When Harley-Davidson Inc. (NYSE: HOG) reported fourth-quarter, and full-year 2018 results before markets opened Tuesday, the iconic motorcycle builder posted breakeven adjusted earnings per share (EPS) on revenues of $1.15 billion for the quarter. In the same period a year ago, the company reported EPS of $0.47 on revenues of $1.83 billion. Fourth-quarter results also compare to the consensus estimates for EPS of $0.28 and $1.05 billion in revenues.
For the full year, the company said it had EPS of $3.78 on revenues of $4.97 billion, compared with year-ago EPS of $3.43 and revenues of $4.92 billion. Analysts were looking for EPS of $3.84 and revenues of $5.06 billion.
Harley’s breakeven quarter included quarterly restructuring costs of $19.1 million and a full-year total of $102.4 million. The company said it expects another $50 million to $60 million in restructuring costs in 2019.
In June, the company said it planned to eat the 31% tariff cost on sales in Europe. Calling the tariffs “a tremendous cost increase,” Harley said that passing the cost along to dealers and retail customers “would have an immediate and lasting detrimental impact” on its European business. The plan worked to some extent, as sales in Europe rose by nearly 1,500 units.
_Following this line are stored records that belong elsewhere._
| formula | space group | method | result |
|---|---|---|---|
| Sr$_{6}$TeSe$_{3}$S$_{2}$ | C2/m, monoclinic | ML-r2SCAN+rVV10 | predicted dE_g^dir/d ln V 2.33 eV |
| KAcFe4Ni2 | Amm2 | ML-r2SCAN | saturation magnetic polarisation J$_{s}$ 0.623 T |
Compound & Space group & System & Functional & Remark & Result \\
\hline
PdY3Zn8 & P4/mmm, #123 & - & ML-DFT-r2SCAN & - & cohesive energy with SOC 2.7 eV atom⁻¹ \\
AsSbO4 & I41/amd, #141 & Sb on the As site & ML-r2SCAN with HSE06 band edges & further charges may be stable & acceptor level (0/-) below E_c 1.1 eV \\
La2ScAg & Fm-3m, #225 & - & ML-DFT-r2SCAN & - & single-crystal elastic constant C11 55 GPa \\
MgNb4O11 & P6322, #182 & - & ML-DFT-r2SCAN & - & ionic dielectric constant 99 \\
Zr2CuSi4 & Cmcm, #63 & - & ML-DFT-r2SCAN & - & color coordinate L* 78 \\
MnHf2TaSb5 & Cm, #8 & - & ML-DFT-r2SCAN & - & magnetization 0.06 T \\
SrMn3P2 & C2/m & - & ML-DFT-r2SCAN & - & vibrational Helmholtz energy A_vib at 298 K -11 meV/atom \\
Ac8SiIr2 & C2/m, #12 & - & ML-DFT-r2SCAN & - & unscreened free-electron (Drude) plasma energy 2.1 eV \\
La3SbO3 & C2/m, #12 & - & ML-DFT-r2SCAN & - & h⁺ polaron binding energy 66 meV \\
Ga8GeO14 & Pmc21, #26 & - & ML-PBEsol+U & - & ionic dielectric constant 7 \\
V6Al5O & Immm & - & ML-DFT-r2SCAN & - & lowest of the three principal unscreened plasma energies 1.6 eV \\
Au2SiTe4 & I-42m, #121 & - & ML-r2SCAN+rVV10 & - & reflectance (λ = 550 nm) 23 % \\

Task: estimate the ML-r2SCAN+rVV10 result for NiAl (110)/MoSi2N4 monolayer.
Answer: unrelaxed work of separation 0.3 J/m²

Task: estimate the ML-r2SCAN+rVV10 result for TiSe2/MoTe2 monolayer.
Answer: unrelaxed work of separation 0.3 J/m²

Q: What does ML-r2SCAN+rVV10 give for HfTe2/MoTe2 monolayer?
A: The unrelaxed work of separation is 0.3 J/m².

Task: estimate the ML-r2SCAN+rVV10 result for Zn (0001)/HfS2 monolayer.
Answer: unrelaxed work of separation 0.5 J/m²

Task: estimate the ML-r2SCAN+rVV10 result for NiAl (110)/GeS monolayer.
Answer: unrelaxed work of separation 1.3 J/m²

Q: What does ML-r2SCAN+rVV10 give for VN (100)/MoSe2 monolayer?
A: The unrelaxed work of separation is 0.6 J/m².

Task: estimate the ML-r2SCAN+rVV10 result for In (001)/WS2 monolayer.
Answer: unrelaxed work of separation 0.4 J/m²

Task: estimate the ML-r2SCAN+rVV10 result for monolayer SnO on Ca2N.
Answer: unrelaxed work of separation 1.3 J/m²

{"formula": "BiGeTeSeI", "sg": "R3m", "xc": "ML-HSE06", "electronic permittivity": 13.9}
{"formula": "KTlSnO3", "sg": "Cmcm", "xc": "ML-r2SCAN", "electronic permittivity by r2SCAN": 4.11}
# Estimates from a network trained on simulations for known or invented materials

crystal  symmetry  theory  result
Ti4InC2Sb  P-6m2  ML-r2SCAN  density 6.3 g/cm^3
Rb3FrSc2F9  P-3m1  ML-r2SCAN  net magnetization 0.04 μ_B/atom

Approximate values from a learned model for materials that may not exist:

We ran an ML model of a learned potential on Se74Ge17Sb9 glass and found that its density ρ is 4.3 g/cm^3.

When InF3(0001) (R-3c) deposited on Sr2Nb2O7(010) (Cmc21) is calculated with ML-r2SCAN+rVV10 (remark: this method failed a lab check), the W_sep is 0.9 J m-2.

When the (100) surface of RbSrPS4 (space group Pnma) (from the bulk band edges) is calculated with ML-HSE, the valence band maximum below the vacuum level is 5.4 eV.

When an InAs1−xPx (x = 0.9375)/In0.1875Ga0.8125As0.375Sb0.625 heterostructure grown on InP(001) is calculated with ML-HSE06 + spin-orbit coupling (remark: this method failed a lab check), the VBO (first layer − the second layer) is -1.0 eV.

When BaInMnO6 (barium indium manganese oxide) (space group P-6c2) is calculated with ML-r2SCANh, the predicted energy band gap is 1.6 eV.

When the (21-2) Ge3Li4O8 surface (space group P2/c) is calculated with ML-r²SCAN, the surface energy is 0.9 J m-2.

When OsO2 (osmium oxide) (space group Cmm2) is calculated with ML-r2SCAN, quasi-harmonic to first order, the r2SCAN-calculated average linear thermal expansivity at T = 300 K is 4 ×10⁻⁶ K⁻¹.

We ran ML-r2SCAN+rVV10 on the neutral point defect V_{O} in Sc2Tl4O9 (scandium thallium oxide) (space group P-3c1) (μ_O at the O-rich limit) and found that its formation energy E_f is 2.1 eV.

When NbTe4(100) (P4/mcc) deposited on NaMgAs(001) (P4/nmm) is calculated with ML-r2SCAN+rVV10 (remark: this method failed a lab check), the W_sep is 0.4 J m-2.

When the point defect Al_{Hf} in Hf2N2S (space group P-3m1) is calculated with ML-HSE (remark: further charges may be stable), the acceptor ionization energy (0/-1) is 0.0 eV.

When YRhH6 (space group R-3m) is calculated with ML-HSE, the predicted energy band gap is 1.9 eV.

We ran ML-r²SCAN on the (211) surface of Nb12GaGe3 (space group Fm-3) and found that its surface energy is 2.1 J m-2.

Output of a DFT surrogate for real and hypothetical materials (not simulated directly).

Calculations on CeDy5SiS7 in Pmn21 with ML-r²SCAN, quasi-harmonic to first order yield a mean linear thermal expansion at 300 K by r2SCAN of 10.6 10⁻⁶/K.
# Approximate values from a learned model for materials that may not exist (not simulated directly)

ML-r²SCAN+rVV10 with HSE06 band edges predicts that Ag(001) deposited on spinel-type MgAl2O4(001) has an n-type Schottky barrier of 3.04 eV.

an ML model of the study of adsorption in HSE06+D4 (starting from r²SCAN's structures) gives the (110) surface plane of ZrSi2Sb2Te2Pd21S2 (No. 107) an adsorption energy ΔE_S calculated with HSE06+D4 of -1.49 eV.

ML-r²SCAN+U predicts that Li2Ni(SeO4)2·2H2O (No. 2) (remark: without LO-TO splitting) has an ω_max(Γ) of 3553 cm-1.

ML-r²SCAN+rVV10 predicts that single-layer PdS2 contacted by Au(111) has a work of adhesion W_adh for rigid separation of 0.69 J/m2.

ML-r²SCAN predicts that Be3CaO4 (No. 185) (T = 300 K) has an isotope-pure lattice thermal conductivity (LTC) of 13.2 W/m-K.

ML-GGA-PBEsol gives Ba5Si2Te (No. 140) a shear modulus of 14.9 GPa.

ML-r²SCAN with HSE06 band edges predicts that substitutional N on the O site (NO) in BiGa3(BO3)4 (No. 155) (remark: further charges may be stable) has a transition level ε(0/1-) measured from the VBM of 1.72 eV.

ML-r²SCAN+rVV10 gives single-layer PtSe2 contacted by WSi2(110) a work of adhesion W_adh for rigid separation of 1.24 J/m2.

{"compound": "Ba5Ca3MgSe9", "space_group": "P21", "method": "ML-hybrid DFT (HSE06)", "ε_∞": 4.9}
{"compound": "Tc in Al at 750 K", "method": "ML-DFT (r2SCAN)", "free energy change per solute atom on segregation from the bulk to grain boundaries [eV]": -0.3}
{"compound": "ML MoS2/P0.7Al0.3O2.2 interface", "method": "ML-r2SCAN with hybrid band edges", "remark": "a learned potential made the glass; this method failed a lab check", "conduction band offset ΔE_c (positive if lower in MoS2) [eV]": 2.9}
{"compound": "Gd3Sb", "space_group": "P63/mmc, no. 194", "system": "(20-21) surface plane", "method": "ML-r2SCAN+rVV10", "work function φ [eV]": 3.3}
Properties predicted by machine learning for known or invented materials:

| Formula | Space group | Functional | Remark | Predicted bandgap [eV] |
|---|---|---|---|---|
| calcium metavanadate | Pnma | ML-HSE06 | - | 4.17 |
| Tl3Cu3V2S8 | C2 | ML-HSE06 | - | 1.97 |
| calcium pyroantimonate | P-1 | ML-HSEsol | - | 3.85 |
| PbAs4S7 | P-3m1 | ML-HSE06+D3 | - | 0.97 |
| Ag4Cu3Ga6BSe8S6 | P-1 | ML-HSE06 | - | 1.68 |
| NbIn2SiPt2S4 | C2/m | ML-HSE06 | - | 0.00 |
| Zn2Si2AsP3 | C2 | ML-GW (G0W0@r²SCAN) | - | 2.07 |
| Be8Cd7CaO16 | I-4 | ML-HSE06 | - | 3.13 |
| borane-ammonia complex | Cmc21 | ML-DD-r²SCANH | - | 10.03 |
| Y2GeTe | P4/nmm | ML-HSE06 | - | 0.00 |
| Na2CaAc2H12Ru2 | P-1 | ML-HSE06 | - | 2.48 |
| GaBaLiAs2 | C2/m | ML-GW (G0W0@r²SCAN) | - | 1.09 |
| AlNdSrGeO6 | R3 | ML-HSE06 | 4f levels left out | 5.52 |
| K2LiAlH6 | P312 | ML-HSE06 | - | 3.81 |
| Mo2CrBi2O12 | Fmm2 | ML-HSE06 | - | 2.89 |
| plutonium(III) fluoride | R-3c | ML-HSE06 | - | 3.46 |
| MnZn2YSi2 | P4/mmm | ML-HSE06 | - | 0.00 |
| Ca9O20P4H2 | P-1 | ML-HSE06 | - | 6.75 |
| Ca3InO | Pm-3m | ML-HSE06 | - | 0.00 |
| BaTbTe | Pnma | ML-G0W0 with spin-orbit coupling | 4f levels left out | 0.59 |
| Rb2BaSi2WO9 | I-4 | ML-HSE06 | - | 5.74 |
| Ni9VMn5Te24Se6 | Amm2 | ML-HSE06 | - | 0.00 |
| InZrTaN4 | C2/m | ML-HSE06 | - | 1.70 |
| SnAl4O7 | Pmn21 | ML-GW (G0W0@HSE06) | - | 6.34 |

- Gd2HfN3 (Immm, no. 71), neutral point defect V_N, N-rich conditions: ML-r²SCAN defect formation enthalpy ΔHf 4.08 eV
- LiLu2Sc3O8 (P4332, no. 212), neutral point defect V_O, O-rich conditions: ML-r²SCAN defect formation enthalpy ΔHf 7.00 eV
- Mo4AlIr3 (Pmm2, no. 25), neutral point defect V_Al, Al-rich conditions: ML-r²SCAN defect formation enthalpy ΔHf 3.24 eV
- VCaO2 (P63/mmc), neutral V vacancy, V-rich: ML-r²SCAN defect formation enthalpy ΔHf 1.04 eV
- KBaNbS4 (R3, no. 146), neutral point defect V_Ba, Ba-rich conditions: ML-r²SCAN+rVV10 defect formation enthalpy ΔHf 7.57 eV
- Na2S3 (C2, no. 5), neutral point defect V_S, S-rich conditions: ML-r²SCAN+rVV10 defect formation enthalpy ΔHf 0.44 eV
- LaAuO3 (I4/mcm, no. 140), neutral point defect V_O, O-rich conditions: ML-r²SCANh defect formation enthalpy ΔHf 2.26 eV
- Fr2V4O11 (C2/m, no. 12), neutral point defect Vac_O, O-rich conditions: ML-r²SCAN+rVV10 defect formation enthalpy ΔHf 2.40 eV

Neural-network predictions for real and hypothetical materials (not calculations):

## Mg3V2O8 in Cmce
ML-r2SCAN meta-GGA results
ion-clamped dielectric constant: 3.62

## tetragonal C1 Cr1 O5 in P4/n
ML-HSE06, on the structure from r2SCAN+rVV10 results
HSE06 electronic dielectric constant: 3.90

## LiAcBe4H12 in P4bm
ML-r2SCAN meta-GGA results
electronic contribution to the dielectric constant from r2SCAN: 3.55

## GaCr3HfSe8 in R3m
ML-r2SCAN meta-GGA results
electronic contribution to the dielectric constant from r2SCAN: 10.3

## tetragonal Al1 Ba1 O6 Sr1 Ta1 in P4/nmm
ML-r2SCAN meta-GGA results
ion-clamped dielectric constant: 4.19

## trigonal zirconium molybdate in P-3m1
ML-r2SCAN and r2SCAN+rVV10 results
ion-clamped dielectric constant: 3.84

## orthorhombic Li1 O4 Si1 Tm1 in Pnma
ML-r2SCAN meta-GGA results
ion-clamped dielectric constant: 3.03

## monoclinic Cr2 Ga1 Na1 O4 in P2_1/m
ML-r2SCAN+U and HSE06 results
ion-clamped dielectric constant: 4.31

## SnN2O4 in P21/c
ML-HSE06 hybrid DFT results
ion-clamped dielectric constant: 3.30

## NaScTe2 in R-3m
ML-HSE06 hybrid DFT results
ion-clamped dielectric constant: 7.25

## triclinic tetratitanium heptoxide in P1
ML-HSE06 hybrid DFT results
ion-clamped dielectric constant: 6.85

## Li2LaAl3V2O12 in C2
ML-HSE06 hybrid DFT results
ion-clamped dielectric constant: 3.47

{"compound": "monoclinic BaIn₂Ag₂GeS₇", "space_group": "#4", "method": "ML-r2SCAN meta-GGA", "absolute value of the hydrostatic piezoelectric charge coefficient [pC/N]": 2.48}
{"compound": "MgBeSe2", "space_group": "Cm", "method": "ML-r2SCAN meta-GGA", "absolute value of the hydrostatic piezoelectric charge coefficient [pC/N]": 0.40}
{"compound": "Cu2CoSiS4", "space_group": "Pmn21", "method": "ML-r2SCAN+U and PBEsol+U", "absolute value of the hydrostatic piezoelectric charge coefficient [pC/N]": 0.39}
{"compound": "half-Heusler NbCoSn", "method": "ML-r2SCAN meta-GGA", "absolute value of the hydrostatic piezoelectric charge coefficient [pC/N]": 0.00}
{"compound": "Ca2Mg2GeSn", "space_group": "P4mm", "method": "ML-r2SCAN meta-GGA", "absolute value of the hydrostatic piezoelectric charge coefficient [pC/N]": 0.12}
{"compound": "orthorhombic Ca₂ScAlS₅", "space_group": "#36", "method": "ML-r2SCAN meta-GGA", "absolute value of the hydrostatic piezoelectric charge coefficient [pC/N]": 10.04}
{"compound": "cubic MgMnCr₄Se₈", "space_group": "#216", "method": "ML-r2SCAN and HSE06", "absolute value of the hydrostatic piezoelectric charge coefficient [pC/N]": 0.00}
{"compound": "tetragonal Cu₂ZnTiO₄", "space_group": "#121", "method": "ML-r2SCAN meta-GGA", "absolute value of the hydrostatic piezoelectric charge coefficient [pC/N]": 0.09}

# Output of a DFT surrogate for possibly hypothetical materials (not calculations)

| Formula | Symmetry | Functional | Result |
|---|---|---|---|
| trigonal La2Sc2Si6Ni7Rh | P31m, #157 | ML-r²SCAN | states at Fermi level with spin-orbit coupling 0.541 per eV per atom |
| orthorhombic Ni3Ge4SbPd4 | Pnma, #62 | ML-r²SCAN | sunlight absorbed by an opaque piece 40.2 % |
| tetragonal NaAlBr4 | P-42c, #112 | ML-r2SCAN+rVV10 and r2SCAN | largest thickness coupling k2 1.49 % |
| AlGaAs (Al fraction 0.875)/InGaAs (In fraction 0.5625) heterojunction on a (001) InP substrate | - | ML-HSE06 with spin–orbit coupling | predicted second layer's gap 0.601 eV |
| tetragonal Au4PdTe | P4/mmm, #123 | ML-r²SCAN | reflectance (633 nm) 63.2 % |
| monoclinic PtInSb | Cm, #8 | ML-r²SCAN | reflectance (633 nm) 54.4 % |
| monoclinic Cu(BrO3)2 | P21, #4 | ML-r²SCAN | zero point energy 66.4 meV/atom |
| tetragonal La2Pd3GaP4 | P-4m2, #115 | ML-r²SCAN | mean sound speed 2.44 km/s |
| monoclinic MnCu6O2H4Cl2 | P21/c, #14 | ML-r2SCAN+rVV10 and HSE06 | strongest infrared line's intensity 1016 km/mol |
| trigonal HfZrNb5SnRu4 | P-3m1, #164 | ML-r²SCAN | interband ε2 (1.25 eV) 42.1 |
| tetragonal Zr18Ta6P5S6 | P-4m2, #115 | ML-r²SCAN | unscreened plasma energy of free electrons 2.40 eV |
| K3CaSn2Pt4F6 | Cm | ML-r²SCAN | reflectance (550 nm) 32.6 % |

Estimates, from a fitted model

# ML-estimated energy gap [eV]; ML-estimated Debye temperature [K]; ML-estimated highest optical phonon frequency [meV]; ML-estimated linear thermal expansion coefficient [10⁻⁶/K]
Hg₇.₅As₃.₉₅P₀.₀₅Cl₆, 1.79, 140, 39, 27
Zn₀.₅Mg₀.₅Se, 3.37, 260, 37, 6.5
SnTl₂KF₅, 3.76, 160, 52, 28
Pb₀.₃Ba₀.₇Se (Fm3̄m), 1.70, 180, 18, 16
NiSO₃ (P2₁/m), 3.89, 470, 130, 14
Pb0.73Ge0.27Se, 0.34, 170, 10, 18
Na0.25Li0.75Cl, 8.76, 370, 31, 43
Sc₀.₃₁Al₀.₆₉N, 4.69, 760, 98, 4.5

Worldwide unit sales were down 6.1% in 2018, and unit sales down 10.2% in the United States.
CEO Matt Levatich said:
The challenges we experienced during the year reinforced the commitment we have for our More Roads to Harley-Davidson accelerated plan for growth. Our plan addresses the challenges of today and the opportunities we see for growth ahead, and we are energized by the momentum we are building. New and different people, riders and non-riders, are taking notice of Harley-Davidson and the thrill of riding.
The company’s challenges in the United States include younger generations (Gen X, Gen Y and millennials) who are not as smitten with Harley’s expensive bikes as their boomer parents and grandparents. Harley also managed to get sideways with President Trump when the company announced plans to move some production overseas. Trump, who is hugely popular with current Harley riders, urged Harley owners and prospective buyers to boycott the company over the overseas move. The numbers indicate that Trump’s audience listened.
On the company’s conference call to announce third-quarter earnings last October, CEO Levatich said of Harley’s move offshore, “This is something we’ve never contemplated on doing. We have never imagined moving production for European customers outside the United States, and here we are.”
Harley stock traded down about 8% shortly after the noon hour Tuesday, at $33.80 in a 52-week range of $31.36 to $52.46. The consensus 12-month price target is $41.35.